Written by Steven Hansen
Who are the victims in the mediocre employment situation? It is not people over 55, women, Hispanics or the educated.
Please note that the graphs below are indexed on the start date of the 2001 recession.
It is a striking statistic that people 55 and up not only did not experience negative employment effects from the Great Recession – but the jobs held by this group pretty much continued to expand at pre-recession trend lines.

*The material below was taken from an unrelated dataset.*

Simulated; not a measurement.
{"formula": "LaMnB4", "space_group": "Pbam", "property": "magnetic moments under pressure", "method": {"name": "r²SCAN, from cells of slightly less and more volume with the shape and atoms relaxed, at 0 K", "program": "dft", "known_error": "In our tests of r²SCAN on three strongly magnetic metals, the net moment's fall with pressure was within 12% of the measured one in two of them, but three times too small in YFe₂, and in 29 crystals whose d ln m/d ln V was 1 or more, another meta-GGA found no magnetic order in half, and typically differed by a factor of two in the rest."}, "notes": ["The remaining notes are on the crystal's structure and ground state.", "r²SCAN can give a metal moments that are too large, or that the real one lacks, and can choose the wrong order."], "caution": "The crystal's structure or ground state is in some doubt; see the notes after the results.", "values": {"log_moment_slope_with_log_volume": 1.68, "hydrostatic_bulk_modulus_GPa": 155}, "structure": {"cell": {"a": 6.136, "b": 11.931, "c": 3.61}, "sites": [["La", "4g", 0.1246, 0.152, 0], ["Mn", "4g", 0.1307, 0.4153, 0], ["B", "4h", 0.0196, 0.685, 0.5], ["B", "4h", 0.1103, 0.5448, 0.5], ["B", "4h", 0.1443, 0.9667, 0.5], ["B", "4h", 0.224, 0.8194, 0.5]], "relaxed_in": "r²SCAN", "starting_structure": "a guess, made by putting other elements into another crystal's structure, and relaxing or resizing it with learned potentials"}, "ground_state": {"method": "r²SCAN", "program": "dft", "energy_above_hull_meV_per_atom": 97, "magnetic_order": "antiferromagnetic"}, "notes_on_the_results": {"notes": ["With 2% less and more volume (steps of 0.02 in ln V), and the shape and atoms relaxed, in the same magnetic order, the pressure changes by +3.20 and −2.98 GPa, which is a bulk modulus of 155 GPa. Each 1% of volume changes a by 0.28%, b by 0.30% and c by 0.42%.", "The integral of the spin density's size, which is 0.58 μB per atom, changes by −3.54% when squeezed and by +3.18% when stretched, so d ln m/d ln V is 1.68.", "The remaining notes are on the crystal's structure and ground state.", "In its magnetic order, a distortion strains the crystal by up to 0.3% and shifts atoms by up to 0.02 Å, which is averaged out in the structure that is given."]}, "run_times": {"this_property": ["r²SCAN relaxation in a fixed cell, 7 runs (48 atoms, 192 k-points, spin-polarised): from 3.4 min to 5.9 min (both of those: 4 steps) on 16 vCPUs (Intel Xeon), summing to 32 min."]}}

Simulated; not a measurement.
{"formula": "Fr2OsCl6", "space_group": "Fm-3m", "property": "magnetic ground state among collinear orders", "method": {"name": "r²SCAN+rVV10", "program": "dft", "known_error": "On insulators without a U in our tests, it told rightly whether a magnet has a net moment or is an antiferromagnet in 124 of 135, missed measured ordered moments by 0.4 μB on average, and gave an order to 9 of 22 that really have none."}, "notes": ["The moments are spins alone, and a site's is that within a sphere whose radius is about 0.4 of its atom's shortest bond. That holds only a third to three quarters of a 4d or 5d ion's spin.", "Nearly all the compounds of Fr from which the hull is built are copies of like elements' compounds, so a missing competing phase is likelier than usual.", "Without a U, the gap in r²SCAN+rVV10 of a compound with moments on an open d shell can be several times too narrow."], "caution": "Some of these results are doubtful; see the notes after them.", "values": {"magnetic_order": "ferromagnetic", "kind_of_order_is_decided_in_this_method": true, "net_moment_μB_per_formula_unit": 2.0, "magnetisation_T": 0.086, "site_moments_μB": {"Os": 1.21, "Cl": 0.05}, "list_of_orders_from_another_structure_or_filling": [{"order": "parallel spins", "energy_meV_per_magnetic_atom": 0}, {"order": "spins opposed in 2/3 of the Os–Os pairs at 7.28 Å", "energy_meV_per_magnetic_atom": 7.2}, {"order": "spins opposed in half of the Os–Os pairs at 7.28 Å", "energy_meV_per_magnetic_atom": 92}]}, "structure": {"cell": {"a": 10.289}, "sites": [["Fr", "8c", 0.25, 0.25, 0.25], ["Os", "4a", 0, 0, 0], ["Cl", "24e", 0.2281, 0, 0]], "relaxed_in": "r²SCAN+rVV10", "starting_structure": "a guess, made by putting other elements into another crystal's structure, with its cell estimated from like compounds, by learned potentials and a fit to DFT's volumes"}, "ground_state": {"method": "r²SCAN+rVV10", "program": "dft", "energy_above_hull_meV_per_atom": 0}, "notes_on_the_results": {"notes": ["By their coarse meshes of k-points, the list's energies can be several meV off.", "The runs in the list of orders had another structure, spin state or filling of the orbitals than the ground state, so their energies don't measure the coupling of its spins.", "This is the lowest state found from 12 collinear starts. The list's distances and energies, per Os, are from rougher runs with fewer k-points, on one structure close to the final one. With the two compared states relaxed and with the full k-points, the best other state lies 8.7 meV per Os higher. In the list, the state at +92 is a metal.", "Parallel spins gain 108 meV per Os on leaving the crystal's symmetry, under which the electrons share a degenerate level's orbitals equally. That comes from filling some of those orbitals rather than others, together with the distortion, and mostly from the filling if the atoms hardly move.", "A distortion to a lower symmetry shifts atoms by up to 0.01 Å, which is averaged out in the structure that is given.", "Its bands and formation energy have no values with spin–orbit coupling, since the further runs for that didn't find the crystal's gap again, even without the coupling.", "The sizes of their spin moments in μB with the coupling, and in brackets without it, are: Os 1.12 (1.19), net 1.88 (2.00) per formula unit.", "The ground state leaves out spin–orbit coupling, which is strong on Os, and can change or remove the moments, and with them the order and any gap.", "By the formula's charges, its Os has four 5d electrons, and in an octahedron spin–orbit coupling usually leaves such an ion with no moment (J = 0). So the real crystal may well have no moments on Os, and no order of them. In our tests K₂OsBr₆ and Ba₂YIrO₆ kept their moments even with the coupling, though both are really non-magnetic (Warzanowski et al., doi:10.1103/PhysRevB.108.125120, 2023; and Hammerath et al., arXiv:1707.06027, 2017)."]}}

- Employment in the next age group down (45 to 54) is still contracting long after the end of the Great Recession;
- Employment levels in age group 35 to 44 have not recovered from the effects of the recession – and the situation remains static for over 3 years;
- The age groups from 20 to 34 have almost fully recovered to pre-recession levels and are on a growth trend line;
- And the youngest segment of the population (16 through 19) continues to suffer the worst effects of the recession.
Index of Employment Levels – 55 and up (dark grey line), 45 to 54 (purple line), 35 to 44 (orange line), 25 to 34 (green line), 20 to 24 (red line), and 16 to 19 (blue line)

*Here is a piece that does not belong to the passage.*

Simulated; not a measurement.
{"formula": "Zr2CrIr2CuAl2", "space_group": "P-4m2", "property": "magnetic ground state among collinear orders", "method": {"name": "r²SCAN", "program": "dft", "known_error": "On metals of V to Ni other than oxides and halides in our tests, it told rightly whether a magnet has a net moment or is an antiferromagnet in 82 of 96, made strong magnets' net moments 14% too large on average, and gave moments to 13 of 22 that have no magnetic order. Its competing phases and elements may have used any of our builds. Put on one zero, their energies agreed within 0.13 meV per atom in nine of ten, but about one magnetic run in fifty ended in another state."}, "notes": ["The moments are spins alone, and a site's is that within a sphere whose radius is about 0.4 of its atom's shortest bond.", "A label such as Ir1 counts that element's sites, in the structure's order.", "The values with spin–orbit coupling rest on a further run, with no atom moved and the spins started along c. All the others leave it out.", "The polarisation is averaged over about 0.1 eV.", "r²SCAN puts the magnetic metals Cr, Fe and Co too low in energy beside many of their compounds, so one that has been made can seem unstable, most of all where that element is among its competing phases.", "r²SCAN can give a metal moments that are too large, or that the real one lacks, and can choose the wrong order."], "caution": "Some of these results are doubtful; see the notes after them.", "values": {"magnetic_order": "ferromagnetic", "kind_of_order_is_decided_in_this_method": true, "net_moment_μB_per_formula_unit": 3.0, "magnetisation_T": 0.28, "site_moments_μB": {"Zr": -0.08, "Cr": 3.18, "Ir1": -0.05, "Ir2": 0.12, "Cu": -0.04, "Al": -0.04}, "spin_polarisation_at_fermi_level_percent": 99, "whole_band_gap_of_the_insulating_spin_eV": 0.37, "with_spin_orbit": {"sizes_of_spin_moments_μB": {"Cr": 3.19}, "net_spin_moment_μB_per_formula_unit": 3.0}, "without_it_on_the_same_k_points": {"sizes_of_spin_moments_μB": {"Cr": 3.19}, "net_spin_moment_μB_per_formula_unit": 3.0}, "list_of_orders": [{"order": "parallel spins", "energy_meV_per_magnetic_atom": 0}, {"order": "spins opposed in 1/4 of the Cr–Cr pairs at 4.37 Å and none at 6.59 Å", "energy_meV_per_magnetic_atom": 13.8}, {"order": "spins opposed in half of the Cr–Cr pairs at 4.37 Å and none at 6.59 Å", "energy_meV_per_magnetic_atom": 17.2}, {"order": "spins opposed in half of the Cr–Cr pairs at 4.37 Å and all at 6.59 Å", "energy_meV_per_magnetic_atom": 76}, {"order": "spins opposed in all of the Cr–Cr pairs at 4.37 Å and none at 6.59 Å", "energy_meV_per_magnetic_atom": 109}]}, "structure": {"cell": {"a": 4.38, "c": 6.564}, "sites": [["Zr", "2g", 0, 0.5, 0.2555], ["Cr", "1a", 0, 0, 0], ["Ir", "1b", 0.5, 0.5, 0], ["Ir", "1d", 0, 0, 0.5], ["Cu", "1c", 0.5, 0.5, 0.5], ["Al", "2g", 0, 0.5, 0.7421]], "relaxed_in": "r²SCAN", "starting_structure": "a calculated one from the Open Quantum Materials Database"}, "ground_state": {"method": "r²SCAN", "program": "dft", "energy_above_hull_meV_per_atom": 72}, "notes_on_the_results": {"notes": ["By their coarse meshes of k-points, the list's energies can be several meV off.", "This is the lowest state found from seven collinear starts. The list's distances and energies, per Cr, are from rougher runs with fewer k-points, on the structure relaxed from parallel spins. With the two compared states relaxed and with the full k-points, the best other state of short period (spins opposed in half of the pairs at 4.37 Å and none at 6.59 Å) lies 13.8 meV per Cr higher. An order that turns over less often, as with two layers up and two down, or unevenly, as with one spin in four, lies closer to parallel spins, at +11.4 meV per Cr with the full k-points, but isn't counted as the best other state. The list leaves out further states, from +114 up.", "It is a half-metal, with its gap in the minority spin."]}}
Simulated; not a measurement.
{"formula": "Sr2BN2F", "space_group": "Pnma", "property": "refractive index and optical absorption", "method": {"name": "r²SCAN by independent particles, moved to HSE06's gap, without excitons, local fields, phonons or spin–orbit coupling", "program": "dft", "known_error": "In our tests on 54 crystals with direct gaps over 1.2 eV, it missed the refractive index measured below the gap by 3% on average, while Abbe numbers were about a quarter too high, and absorption near the edge was often only half the measured."}, "notes": ["Local fields, which are strong in a molecule or a molecular ion, would lower the index most along its bonds, and can halve the birefringence.", "The onsets share the error of HSE06's gap. In our tests on 150 semiconductors to which it gave 1 to 4 eV, HSE06 missed the measured gap by 0.3 eV on average, and was up to about 1 eV too narrow in ionic ones.", "The remaining notes are on the crystal's structure and ground state.", "The gap in r²SCAN is typically 20 to 30% too narrow, by our tests."], "structure": {"cell": {"a": 9.866, "b": 3.907, "c": 10.196}, "sites": [["Sr", "4c", 0.0262, 0.25, 0.1617], ["Sr", "4c", 0.1767, 0.25, 0.52], ["B", "4c", 0.2288, 0.25, 0.8276], ["N", "4c", 0.1471, 0.25, 0.9337], ["N", "4c", 0.3172, 0.25, 0.7293], ["F", "4c", 0.4537, 0.25, 0.1005]], "relaxed_in": "r²SCAN", "starting_structure": "a measured one from the Crystallography Open Database"}, "values": {"refractive_index_at_long_wavelengths": 1.85, "electronic_permittivity": 3.42, "refractive_index_at_589_nm": 1.89, "refractive_index_at_589_nm_by_polarisation": {"along a": 1.89, "along b": 1.8, "along c": 1.98}, "birefringence_at_long_wavelengths": 0.16, "birefringence_at_589_nm": 0.184, "abbe_number": 27, "onset_of_direct_absorption_at_1_per_μm_eV": 4.59, "onset_above_band_gap_eV": 0.85, "onset_of_direct_absorption_at_10_per_μm_eV": 4.76, "direct_absorption_at_589_nm_per_μm": 0, "efficiency_of_an_ideal_solar_cell_0.5_μm_thick_by_direct_absorption_percent": 0.0}, "ground_state": {"method": "r²SCAN", "program": "dft", "energy_above_hull_meV_per_atom": 0, "magnetic_order": "none"}, "notes_on_the_results": {"notes": ["Every transition is moved up by 0.69 eV, which makes the least direct gap 3.74 eV, as in HSE06. That is also its band gap.", "The transition across r²SCAN's least direct gap, at Γ, is forbidden or nearly so: its Kane energy 2|p|²/m is under 0.01 eV. The first transition at that point whose mean Kane energy is 1 eV or more lies 2.17 eV higher.", "Direct absorption that is under 1 per μm, but can still matter in a thick piece, begins at the least direct gap of 3.74 eV.", "The polarisations' onsets lie close together: their spread, from where one reaches 1 per μm to where all do, is 0.08 eV.", "Up to 11 eV, the mean ε₂, smoothed, has peaks of 2.6 at 5.6 eV, 3.3 at 6.8 eV, 3.9 at 8.6 eV and 3.3 at 10.2 eV."]}, "run_times": {"this_property": ["HSE06 single point (24 atoms, 12 k-points): 56 s on 16 vCPUs (AMD EPYC).", "r²SCAN single point with independent-particle optics, 2 runs (24 atoms, 40 k-points): 32 s (1 k-point for the optics, 80 empty bands) and 12 min (120 empty bands) on 4 vCPUs (Intel Xeon).", "Together these used 63 vCPU-minutes."]}}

Women are doing better than men. Could this relate to more woman being employed in sectors less effected by economic slowdown such as health care or education?
Index of Employment Levels – Men (blue line) vs Women (red line)
Mom and Pop concerns’ employment is sucking swamp water – and remains at twenty first century lows.
The less education one has, the less chance of finding a job. Being educated seems an advantage to having a job. Is it the fact one has a piece of paper? Or just smarter in finding the pathway to employment? Or are those with degrees better prepared for employment? Or more adaptable to employment changes? Perhaps some of all four factors?
Index of Employment Levels – University graduate (blue line), Some college or AA degree (orange line), high school graduates (green line), and high school dropouts (red line)
One significant observation – being white is not helpful for employment. FRED does not have data series for Asians, but the BLS does – and indexed Asian employment levels are similar to Hispanic.
Index of Employment Levels – Hispanic (blue line), African American (red line), and White (green line)
There is only one point I am making in this post: demographics of overall trends in employment have changed.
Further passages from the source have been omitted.